If you and your spouse are going through a divorce and you're going to be left with a considerable amount of marital debt, it might be time to consider bankruptcy. One of the benefits of filing for bankruptcy is that the process will allow you to get out from under the debt that you'll be stuck with. This is particularly beneficial if your spouse racked up a lot of debt during the marriage. Unfortunately, you'll be liable for half of that debt, even if your own personal spending habits didn't contribute to it. Here are three things you need to know about bankruptcy and divorce.
Hire Your Own Attorney
If you need to file for bankruptcy, you need to hire your own attorney. Your spouse may have suggested that you combine resources to hire the same attorney; however, that won't be in your best interest. You want an attorney who will only be interested in what's best for you. Not only that, but hiring one attorney to represent the both of you could be seen as a conflict of interest, which could result in delays to your bankruptcy case. Avoid problems by hiring your own attorney.
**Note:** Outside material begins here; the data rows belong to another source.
Q: What does GGA-PBEsol give for In5N2As2Sb [R3m, #160] (uniaxially strained by -1% along [0001])?
A: The energy relative to the unstrained structure is 0.805 meV per atom and the applied uniaxial stress (σ > 0 for tension) is -1.045 GPa.

Q: What does r2SCAN meta-GGA give for Si [C2/m, #12] ((010) in-plane biaxial strain of +3.6%) (remark: without LO-TO splitting)?
A: The highest-frequency Γ mode without LO–TO splitting is 504 cm^-1.
Experimentally, unstrained Si (diamond cubic, Fd-3m) has a highest zone-centre phonon of 520 cm⁻¹ (single crystal, micro-Raman).

Task: estimate the r2SCAN meta-GGA result for BaFePdP2 [F222].
Answer: formation energy per atom -0.84 eV/atom

Task: estimate the r2SCAN meta-GGA result for ScVTa2O8 (scandium vanadium tantalum oxide) [P2, #3] ((001) in-plane biaxial strain of -1.5%).
Answer: lattice parameter along the a axis 4.652 Å, b 5.577 Å, c lattice constant 5.162 Å, crystallographic density Dx 7.263 g/cm³, average distance from each atom to its closest neighbor 1.946 Å and shortest O–neighbor distance in the first coordination shell 1.881 Å

Task: estimate the r2SCAN meta-GGA result for AgAlMo8Nb4Ti2 [C2/m, #12] (uniaxially strained by -0.8% along [100]).
Answer: theoretical band-gap energy 0.00 eV

Q: What does GGA-PBEsol give for SnS2 (tin sulfide) [P2_1/c, #14]?
A: The theoretical band-gap energy is 1.62 eV.
In the lab, SnS2 (hexagonal, P-3m1) shows a band gap of 2.3 eV.

Task: estimate the HSE06 hybrid DFT result for intermetallic ScAuAl [P-62c, #190].
Answer: average volume per atom 18.5 Å3/atom

Task: estimate the HSE06 hybrid DFT result for Pb6CdS7 [I4/mmm] (+0.5% biaxial strain in the (001) plane).
Answer: theoretical direct gap Eg,dir 1.267 eV

Q: What does HSE06+BSE give for cubic AlLiK2H6?
A: The exciton binding energy (lowest direct state) is 0.621 eV, the spectral reflectance at 589 nm is 12.20 % and the refractive index at 589 nm is 2.074.

Task: estimate the GGA-PBEsol result for Hf2N2Se [P63/mmc] (+0.8% biaxial strain in the (0001) plane).
Answer: conduction-band effective mass 0.43 m_0

Q: What does HSE06 hybrid DFT give for Fr2SnH6 (francium tin hydride) [P-3m1, #164]?
A: The crystallographic density Dx is 5.417 g/cm³, the average distance from each atom to its closest neighbor is 2.161 Å, the lattice parameter along the a axis is 6.266 Å, the c lattice constant is 5.146 Å and the mean distance between the tin site and the 6 closest atoms is 1.873 Å.

Q: What does RS-DDH give for C26H16O2 [P2/c, #13]?
A: The theoretical band-gap energy is 4.26 eV.

Q: What does r2SCAN meta-GGA give for Ni6HfGe4 (nickel hafnium germanide) [P-6m2, #187]?
A: The N(E) within ~0.4 eV of EF is 0.478 states/eV per atom, the isotropic shear modulus μ (Hill approximation) is 61.87 GPa, the isotropic Young's modulus in the Voigt–Reuss–Hill (VRH) scheme is 166.6 GPa, the C11 is 248.2 GPa, the C12 is 148.7 GPa and the C13 is 141.7 GPa.

Task: estimate the PBEsol+DMFT result for NbSn2Se4Te2 [P3m1].
Answer: maximum PM-phase persistent d-shell moment 0.210 μ_B, instantaneous d-shell moment (maximum over sites) 1.774 μ_B and quasiparticle mass enhancement factor m*/mb 1.108

Q: What does r2SCAN meta-GGA give for Rb2LiCdF6 (rubidium lithium cadmium fluoride) [Fm-3m, #225] ((001) in-plane biaxial strain of -0.5%)?
A: The N(E) within ~0.2 eV of EF is 0.727 states/eV per atom, the energy relative to the unstrained structure is 0.292 meV per atom and the direction-averaged in-plane stress σip (positive for tension) is -0.385 GPa.

Task: estimate the GGA-PBEsol result for Ag3CuSi2Se6 [P1, #1].
Answer: lattice parameter along the a axis 6.916 Å, b 6.950 Å, c lattice constant 7.080 Å, crystallographic density Dx 5.508 g/cm³, average distance from each atom to its closest neighbor 2.368 Å and shortest Si–neighbor distance in the first coordination shell 2.236 Å

Q: What does DFT-LDA give for Fe6In2SnPb3 [Imm2] (remark: not the ground state)?
A: The theoretical band-gap energy is 0.00 eV.

Task: estimate the rVV10 result for C6F6 [P2_1/c, #14] (remark: doubtful).
Answer: hole effective mass mh* harmonically averaged over directions 3.843 m_0

Task: estimate the GGA-PBEsol result for intermetallic TaPd [P4/nmm, #129].
Answer: average volume per atom 16.1 Å3/atom

Task: estimate the HSE06 hybrid DFT result for ordered Hg0.25Cd0.75Se [R3m, #160].
Answer: crystallographic density Dx 6.079 g/cm³, average distance from each atom to its closest neighbor 2.664 Å, lattice parameter along the a axis 4.354 Å, c lattice constant 42.61 Å and mean distance between the selenium site and the 4 closest atoms 2.665 Å

Task: estimate the GGA-PBEsol result for W3Hf2Ta3C8 [P2/m].
Answer: theoretical band-gap energy 0.00 eV

Task: estimate the r2SCAN meta-GGA result for LuTlSe2 (lutetium thallium selenide) [R-3m, #166].
Answer: formation energy per atom -1.55 eV/atom

Task: estimate the HSE06 hybrid DFT result for In6WO12 (indium tungsten oxide) [R-3, #148] ((10-10) in-plane biaxial strain of +2.4%).
Answer: c lattice constant 9.164 Å, crystallographic density Dx 7.395 g/cm³, average distance from each atom to its closest neighbor 2.022 Å, shortest In–neighbor distance in the first coordination shell 2.055 Å, largest In–ligand distance in the first coordination shell 2.348 Å and perpendicular strain ε⊥ along the (10-10) normal -2.551 %
Experimentally, unstrained In6WO12 (R-3) has a = 9.494, c = 8.952 Å.

Q: What does r2SCAN+rVV10 give for A15 PtCr3 [Pm-3n, #223]?
A: The N(E) within ~0.2 eV of EF is 1.404 states/eV per atom.

Q: What does GGA-PBEsol give for rhombohedral FeBiO3 ((11-20) in-plane biaxial strain of -2%)?
A: The largest local magnetic moment (spin contribution) is 3.477 μ_B, the energy relative to the unstrained structure is 4.948 meV per atom and the direction-averaged in-plane stress σip (positive for tension) is -3.360 GPa.
In experiments on FeBiO3 (R3c), the ordered moment is 3.9 μB (for Fe, give or take 0.2, including the spin that spreads onto neighbouring oxygen, at 5 K, by inelastic neutron scattering, on a single crystal).

Q: What does PET-OMat-S (machine-learned potential) give for Ta7Ni [Im-3m]?
A: The bulk modulus B is 193 GPa.

Q: What does HSE06 hybrid DFT give for intermetallic CrPd8 [I4/mmm, #139] (AFM stacking of FM (101) layers)?
A: The theoretical band-gap energy is 0.00 eV.

Task: estimate the GGA-PBEsol result for NaHS [P21/m] (on the lattice of NaHSe).
Answer: isotropic shear modulus μ (Hill approximation) 3.37 GPa, isotropic Young's modulus in the Voigt–Reuss–Hill (VRH) scheme 8.89 GPa, isotropic Poisson ratio (VRH) 0.320, longitudinal wave speed cL in a polycrystal 2.773 km s⁻¹ and transverse acoustic velocity vT in polycrystalline form 1.428 km s⁻¹

Q: What does GW (G₀W₀@HSE06) give for ScGe2SbTe5 [P3m1, #156] (under 1 GPa pressure) (remark: doubtful)?
A: The theoretical band-gap energy is 0.59 eV.

Task: estimate the EAM (force field) result for intermetallic TiNi4Au [F-43m, #216] (under 2.5 GPa pressure).
Answer: average volume per atom 12.8 Å3/atom

Task: estimate the PBEsol+D3 result for C2H7N3S2 [P-1, #2] (remark: doubtful).
Answer: hole effective mass mh* harmonically averaged over directions 3.836 m_0

Q: What does rigid-ion Morse (force field) give for tetragonal TiCaO3 perovskite?
A: The average volume per atom is 11.3 Å3/atom.
Measurements on it find a volume of 11.76 Å³/atom (298 K, diffraction).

Wait Until After the Divorce
If you're going through a divorce and you need to file for bankruptcy, wait until the divorce is finalized before filing. Filing for bankruptcy while your divorce is still proceeding could cause serious delays, which means you'll be responsible for those debts for a longer period of time. Instead, allow the debt to be divided through your divorce settlement, and then file for bankruptcy once the divorce is final. That way, you'll only need to discharge the debt that you're personally responsible for.
Choose the Bankruptcy That's Right for You
If you need to file for bankruptcy protection following divorce, be sure to choose the right bankruptcy. There are two bankruptcy chapters that you'll qualify for as an individual; chapters 13 and 7. Chapter 13 will allow you to retain more of your personal belongings. However, chapter 13 requires a much longer process prior to discharge. Not only that, but you'll be required to make small payments over the life of the discharge period. Chapter 7 requires you to liquidate most of your personal property, but the process is much quicker. One benefit of the chapter 7 bankruptcy is that you won't have any monthly payments to worry about, which will provide you with additional income for living expenses after your divorce.